Legislation to protect consumers whose loans are sold to unregulated service providers including “vulture funds” has been introduced in the Dáil.
Minister for Finance Michael Noonan said the Bill would provide for borrowers to "retain protections after their loans are sold" to unregulated financial services providers, which are not bound by the Central Bank codes.
He said that under the Consumer Protection (Regulation of Credit Servicing Firms) Bill, borrowers would retain Central Bank code protections including the “code of conduct on mortgage arrears”, which set out the framework that lenders had to use when dealing with those in mortgage arrears.
The Minister said many purchasers of loan books had already agreed to voluntarily apply the Central Bank codes but “voluntary compliance is not enforceable”.
He told the Dáil 19 submissions had been made on the legislation from a range of people including the financial services industry, consumer groups and politicians, and these were available on the Department of Finance website.
Mr Noonan said the Bill “will give consumers a legally enforceable right to complain to the financial services Ombudsman and it will ensure that consumers whose loans have been sold will have the benefits of the Central Bank codes”.
‘Half-baked system’
Fianna Fáil finance spokesman Michael McGrath said, however, that the Bill “will leave us with a half-baked system” and the Minister was proposing “to replace the current two-tier system with a different type of two-tier system”.

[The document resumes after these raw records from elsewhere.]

According to transition-state theory on optB88-vdW//r2SCAN+rVV10, bis(ethylbenzene)molybdenum adsorbed on Mo (110), bare (1.12 nm² supercell) (remark: not checked against measurements; a structure isn't fully relaxed; crowded by its periodic images; the adsorbed molecule has a nearly broken bond) has an Arrhenius desorption activation energy of the intact molecule at 250 °C of 3.45 eV, a log10 of the molecular desorption rate constant in s⁻¹ at 150 °C of -21.2, a log10 of the molecular desorption rate constant in s⁻¹ at 250 °C of -13.3, a log10 of the molecular desorption rate constant in s⁻¹ at 350 °C of -8.0 and a log10 of the molecular desorption rate constant in s⁻¹ at 450 °C of -4.2.
At the PBEsol (partly with r2SCAN force constants) + T-matrix and Boltzmann transport level, a fluorine substitutional on arsenic in zinc-blende gallium(III) arsenide (F-43m, No. 216) (neutral, off-site F, vacancy–interstitial-like, defect concentration 1×10²⁰ cm⁻³) (remark: the same calculation in r2SCAN missed its lab check) shows a lattice thermal conductivity (LTC) at T = 200 K of 22.4 W/mK, a lattice thermal conductivity (LTC) at T = 400 K of 13.6 W/mK and a lattice thermal conductivity (LTC) at T = 600 K of 9.84 W/mK.
According to DFT (r2SCAN), an extra Sn atom in hydrogenated amorphous silicon nitride (SiN:H) with 20% H (charge +4, mean over cells' lowest sites) (remark: the glass is a bond-switching model; the guest binds to a flaw of the glass in some cells) has a Bader charge on the Sn atom of 1.67 e and a total magnetization of 0 μB.
At the r2SCAN with semicore states level, an O atom (bonded to 2 In and 2 Zn at 1.94 to 2.17 Å) in a-InGaZnO<sub>4</sub> (undefected host, quenched structure no. 1) (remark: such values missed their lab check; a learned potential made the glass) shows a ¹⁷O C_Q of 1.78 MHz.
At the HSE06 on r2SCAN geometries level, Al substituting for Ge at the 90° Shockley partial in Ge (germanium) (Fd-3m, No. 227) (Burgers vector 1/6⟨112⟩, line along ⟨110⟩, glide plane (111), core structure: glide set, with the double-period reconstruction, one defect per 16.1 Å of line) (remark: the same calculation in r2SCAN missed its lab check in Si; an electronic state is unsure) shows an E<sub>b</sub> to the dislocation (q = -1, E<sub>b</sub> > 0 attractive) of 0.34 eV.
At the harmonic transition-state theory on rev-vdW-DF2 level, the reaction TiH* → Ti* + H* on N/Ti-terminated TiN(100) (remark: this method missed its lab check on barriers) shows a log10 k<sub>fwd</sub> (s⁻¹) at 200 °C of 1.0, a log10 k<sub>fwd</sub> (s⁻¹) at 300 °C of 3.0, a log10 k<sub>fwd</sub> (s⁻¹) at 400 °C of 4.5 and a base-10 logarithm of the per-site reverse rate constant in s⁻¹ at 300 °C and unit coverages of 10.7.
According to transition-state theory on rev-vdW-DF2//r2SCAN+rVV10, (cyclopentadienyl)trimethoxohafnium adsorbed on a full inhibitor layer of bis(dimethylamino)dimethylsilane (bound by SiMe2(NMe2)2 + H* → SiC4H12N* + C2H7N; 2.1 per nm²) on amorphous SiO<sub>2</sub> with 4.1 OH/nm² (1.45 nm² supercell) (remark: not checked against measurements; one patch of a glass that a learned potential made; the slab has a lower form; with estimated vibrations) has a log10 of the molecular desorption rate constant in s⁻¹ at 150 °C of 12.4.
At the r2SCAN+rVV10 level, polar orthorhombic (Pca21) HfO<sub>2</sub> (+3% biaxial strain in the (011) plane of the film) shows an average volume per cation of 34.37 Å^3, a d<sub>polar</sub>, anion average, referenced to fluorite sites of 0.250 Å and a (σ<sub>xx</sub> + σ<sub>yy</sub>)/2 with z along the plane normal, tensile positive of 9.9 GPa.
According to rev-vdW-DF2, CH<sub>3</sub>N on Ru(0001) has a d<sub>min</sub>(N–Ru), adsorbate N to surface Ru of 2.01 Å, a d(C–H) in the adsorbate of 1.10 Å and a d(C–N) in the adsorbate of 1.46 Å.
According to B2GP-PLYP-D3(BJ)//ωB97X-D3(BJ), the gas-phase ion-pair formation e⁻ + NH → N⁺ + H⁻ + e⁻ (remark: not checked against measurements) has a thermodynamic threshold (T = 0 K) of 17.34 eV.
At the scalar-relativistic ωB97M-V level, the hydrogen–tantalum neutral-atom pair in isolation (spin treatment: unrestricted, state: lowest found) (remark: unlike r2SCAN's) shows a difference between the numbers of majority- and minority-spin electrons at 0.5 Å of 2, a difference between the numbers of majority- and minority-spin electrons at 0.9 Å of 2, a difference between the numbers of majority- and minority-spin electrons at 1 Å of 2, a difference between the numbers of majority- and minority-spin electrons at 1.1 Å of 2, a difference between the numbers of majority- and minority-spin electrons at 1.2 Å of 2 and a difference between the numbers of majority- and minority-spin electrons at 1.3 Å of 2.
According to r2SCAN+rVV10, a single molybdenum adatom on Ta(110) whose surface layer is a quarter Pb (remark: the adatom is metastable, as it's lower once it enters or rearranges the surface; the added element's arrangement is assumed) has an energy change for site exchange with a surface atom of -2.330 eV.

It meant the servicing agent for the mortgage would need to be regulated but the same requirement would not apply to the owner of the mortgage.

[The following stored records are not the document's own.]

First-principles data

| Crystal | Symmetry | Case | Functional | Remark | Result |
|---|---|---|---|---|---|
| NbTiHfN3 | I4mm | - | LAK | - | mean density of states in a window of roughly ±0.2 eV centred on EF 0.340 states/eV per atom |
| NbTaS5 | I4mm | - | PBEsol | - | mean density of states in a window of roughly ±0.2 eV centred on EF 0.437 states/eV per atom |
| tellurium | Pm-3m | - | PBE+SOC | - | mean density of states in a window of roughly ±0.2 eV centred on EF 0.579 states/eV per atom; average Fermi velocity 14.27 10⁵ m/s |
| Sn2Cu3Au3 | Amm2 | +3% shear strain between [010] and [100] | PBEsol | - | mean density of states in a window of roughly ±0.2 eV centred on EF 0.273 states/eV per atom; strain energy 1.719 meV atom⁻¹; shear stress 1.009 GPa |
| ordered Hf0.5Ti0.5Si | Pmc21 | - | LDA | - | mean density of states in a window of roughly ±0.2 eV centred on EF 0.283 states/eV per atom |
| Ge2SbGaTe5 | P3m1 | +3% biaxial strain in the (0001) plane | r2SCAN+rVV10 | doubtful | mean density of states in a window of roughly ±0.2 eV centred on EF 0.147 states/eV per atom |
| silicon carbide | Pmma | - | optB88-vdW | - | mean density of states in a window of roughly ±0.2 eV centred on EF 0.233 states/eV per atom; average Fermi velocity 7.175 10⁵ m/s |
| Pt3Al | Pm-3m | +3% uniaxial strain along [110], other dimensions held | PBEsol | - | mean density of states in a window of roughly ±0.2 eV centred on EF 0.682 states/eV per atom; average Fermi velocity 3.775 10⁵ m/s; strain energy 13.90 meV atom⁻¹; uniaxial stress σ (positive in tension) 10.42 GPa |
| Al5Rh | Amm2 | +3% uniaxial strain along [010] | PBEsol | - | mean density of states in a window of roughly ±0.2 eV centred on EF 0.398 states/eV per atom; strain energy 5.738 meV atom⁻¹; uniaxial stress σ (positive in tension) 3.869 GPa |
| CdLi3 | Fm-3m | -1.5% uniaxial strain along [111] | PBEsol | doubtful: the k-mesh, or the interpolation on it, may be too coarse | mean density of states in a window of roughly ±0.2 eV centred on EF 0.443 states/eV per atom; average Fermi velocity 7.807 10⁵ m/s |
| VRb4S4 | P-43m | +2% biaxial strain in the (110) plane | r²SCAN | - | mean density of states in a window of roughly ±0.2 eV centred on EF 0.581 states/eV per atom; degree of spin polarisation around EF 100 %; maximum spin magnetic moment on a single atom 1.081 μB |
| AgPb3 | Pm-3m | - | LDA | - | mean density of states in a window of roughly ±0.2 eV centred on EF 0.584 states/eV per atom |
| NiCoFeMn | Pmm2 | - | LDA | doubtful: the run may have ended in a false, metastable or unconverged electronic or spin state | mean density of states in a window of roughly ±0.2 eV centred on EF 1.962 states/eV per atom; average Fermi velocity 1.932 10⁵ m/s; maximum spin magnetic moment on a single atom 0.001 μB |
| CoRu | R-3m | - | PBEsol | not the ground state | mean density of states in a window of roughly ±0.2 eV centred on EF 1.389 states/eV per atom; average Fermi velocity 4.023 10⁵ m/s |
| hcp Ru | P63/mmc | - | LDA | - | mean density of states in a window of roughly ±0.2 eV centred on EF 0.831 states/eV per atom |
| La2PdNiGa4 | Amm2 | +1% uniaxial strain along [010] | LDA | - | mean density of states in a window of roughly ±0.2 eV centred on EF 0.679 states/eV per atom |
| Sn5CuO6 | - | 2D form | PBEsol | - | mean density of states in a window of roughly ±0.2 eV centred on EF 0.067 states/eV per atom |
| HfSeN2S | I-4m2 | - | PBE+SOC | - | mean density of states in a window of roughly ±0.2 eV centred on EF 0.539 states/eV per atom |
| PtZrAs2Br2 | Pm | - | rev-vdW-DF2 | - | mean density of states in a window of roughly ±0.2 eV centred on EF 0.255 states/eV per atom |
| NbHfC2 | P4/mmm | on the lattice of TaNbC2 | PBEsol | - | mean density of states in a window of roughly ±0.2 eV centred on EF 0.289 states/eV per atom; average Fermi velocity 7.148 10⁵ m/s |
| TiWN | Cm | -2.25% biaxial strain in the (001) plane | LAK | - | mean density of states in a window of roughly ±0.2 eV centred on EF 0.312 states/eV per atom |
| SnCr3P | P-421m | - | LDA | doubtful | mean density of states in a window of roughly ±0.2 eV centred on EF 0.621 states/eV per atom; degree of spin polarisation around EF 31.84 %; maximum spin magnetic moment on a single atom 2.425 μB |
| copper monoselenide | Pmmn | - | rVV10 | - | mean density of states in a window of roughly ±0.2 eV centred on EF 0.456 states/eV per atom; average Fermi velocity 5.241 10⁵ m/s |
| NiAl | R-3m | on the lattice of PtAl | LDA | - | mean density of states in a window of roughly ±0.2 eV centred on EF 0.449 states/eV per atom; average Fermi velocity 5.947 10⁵ m/s; maximum spin magnetic moment on a single atom 0.000 μB |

His fundamental concern was that an opportunity to provide for the effective regulation of the sale of mortgages had been lost.
Mr McGrath added that there was a “legitimate concern that loans may be sold more than once, with each subsequent transaction resulting in a deterioration of the conditions applying to the borrower in respect of interest rates, penalty charges and the status of any restricting agreement”.
Sinn Féin finance spokesman Pearse Doherty said there had been a "substantial change in Government thinking on what and how to regulate and where the regulation falls" and this had caused major concern for people dealing with this issue "at the coalface".
Mr Doherty said the issue was whether the same type of regulation that currently applied to banks holding loans would apply when the banks sold those loans to unregulated third parties.
“The answer is that it does not,” he said. There was now a more convoluted structure where regulation would “instead apply to the servicing of the loans by third parties”.
He criticised the emergence of vulture capitalism at an “unprecedented level” and criticised as “sickening” what he described as the Government’s tolerance and reliance on their actions.
Mr Doherty also expressed concern about what he believed was the weak position of the financial services Ombudsman.